ShowTable of Contents
Author: Andreas Prokoph
The instructions included in this document assumes you have the following software.
WebSphere Portal V22.214.171.124
Lotus Connections V3.0.1
Product documentation references:
Lotus Connections – Seedlist SPI
WebSphere Portal – Setting up search collections and crawlers
The search-admin J2EE role is used by each Lotus Connections for securing access to seedlists and search engines. The search-admin role is populated by default with the Lotus Connections administrator user account. To add users to the search-admin role for each Lotus Connections application, see Switching to unique administrator IDs for system level communication.
WebSphere Portal Search
The instructions in this article assumed that:
- A search collection (search index) has already been created.
- Both WebSphere Portal and Lotus Connections are within the same single-signon domain. This is required if security filtering needs to be applied to the Lotus Connections resources.
To integrate Lotus Connection content into the WebSphere Portal search, you must complete the following tasks. All of the procedures are done from the WebSphere Portal administration portlets.
Creating Lotus Connections crawlers
Content crawlers are sometimes called content sources.
Log in to WebSphere Portal as an administrator.
Navigate to the Administration portlets.
Click Manage Search portlet and click Search collections.
From the list of search collections, click the one which should store the Lotus Connections resources like Wiki articles or Blog entries.
Screen capture of the Manage Search
For this example a search collection called Lotus Connections has been created
Click the link for that search collection to go to view a list of all content sources already available for that search collection. If it is empty, you can create one.
Screen capture of available search collections
The example screenshot shows four crawlers already available.
For Lotus Connections, you can crawl and index the following resources. The URLs in the list point to the seedlists which serve as input for the content sources.
For more information see:Crawling data for the first time.
- Activities: http://servername/activities/seedlist/myserver
- Blogs: http://servername/blogs/seedlist/myserver
- Bookmarks: http://servername/dogear/seedlist/myserver
- Communities: http://servername/communities/seedlist/myserver
- Files: http://servername/files/seedlist/myserver
- Forums: http://servername/forums/seedlist/myserver
- Profiles: http://servername/profiles/seedlist/myserver
- Wikis: http://servername/wikis/seedlist/myserver
Creating a content source
To create a content source click New Content Source at the top left of the list.

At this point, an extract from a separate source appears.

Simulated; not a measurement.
{"formula": "GaP3O9", "space_group": "P2_1/c", "property": "spin–orbit splittings at the band edges", "method": {"name": "r²SCAN with spin–orbit coupling", "program": "dft", "known_error": "In our tests on 11 semiconductors with no atom heavier than tellurium, r²SCAN's split-off energies were typically 5% under the measured ones (in Carrier and Wei, arXiv:cond-mat/0403409), while its gaps are usually too narrow, and its spin splittings have had only one test against measurement (Sakano et al., arXiv:1205.3005)."}, "notes": ["The bands, and so the gap, were made self-consistent with spin–orbit coupling, with no atom moved.", "The crystal has an inversion, which with time reversal keeps every level twofold, so no band's spins are split.", "Coordinates of k are in the reciprocal axes of the conventional cell.", "The remaining notes are on the crystal's structure and ground state.", "The gap in r²SCAN is typically 20 to 30% too narrow, by our tests."], "structure": {"cell": {"a": 6.204, "b": 15.243, "c": 8.303, "beta": 105.77}, "sites": [["Ga", "4e", 0.1179, 0.1377, 0.3779], ["P", "4e", 0.149, 0.0444, 0.7208], ["P", "4e", 0.2043, 0.1615, 0.0171], ["P", "4e", 0.413, 0.613, 0.207], ["O", "4e", 0.055, 0.0111, 0.34], ["O", "4e", 0.0635, 0.1535, 0.1356], ["O", "4e", 0.1609, 0.0748, 0.9057], ["O", "4e", 0.1745, 0.1221, 0.6188], ["O", "4e", 0.1801, 0.2385, 0.9052], ["O", "4e", 0.1967, 0.6599, 0.1425], ["O", "4e", 0.3702, 0.5142, 0.2545], ["O", "4e", 0.432, 0.1123, 0.4016], ["O", "4e", 0.4641, 0.1531, 0.1141]], "relaxed_in": "r²SCAN", "starting_structure": "a calculated one from the Materials Cloud three-dimensional crystals database, as copied in the data set Massive Atomic Diversity"}, "values": {"r²SCAN_gap_without_the_coupling_eV": 6.23, "r²SCAN_gap_with_the_coupling_eV": 6.23, "valence_top_at": "near k = (0.17, 0, 0.08)", "conduction_bottom_at": "Γ", "valence_spin_splitting_meV": 0, "valence_spin_splitting_coefficient_α_eV_Å": 0, "conduction_spin_splitting_meV": 0, "conduction_spin_splitting_coefficient_α_eV_Å": 0}, "ground_state": {"method": "r²SCAN", "program": "dft", "energy_above_hull_meV_per_atom": 0, "magnetic_order": "none"}, "notes_on_the_results": {"notes": ["Without the coupling, neither edge is a threefold level that lies clear of the other bands, so no split-off energy is given."]}, "run_times": {"this_property": ["r²SCAN+SOC single point with band energies (52 atoms, 12 k-points, with a search for the band edges over many further k-points): 48 s on 16 vCPUs (AMD EPYC)."]}}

Screen capture of New Content Source form
For the Content source typeyou must select Seedlist provider. The default is Web site crawler.
In the Collect documents linked from this URL, you must specify the respective Lotus Connections Seedlist URL. For example for Wiki articles, you would specify:
The variable must to be replaced by the host name, and if required the port number, of the server.
For performance you can de-select the Force Complete Crawl>/b>. This will enable the crawler to process only updates, once all items have been loaded, which makes the turnaround time much faster. Updates includes references that have changed, been modified or have been deleted.
On the Advanced Parameters tab, set the Number of parallel processes from 2 to 5. This is only required if you have a very large amount of documents or resources that need to be processed in a timely manner.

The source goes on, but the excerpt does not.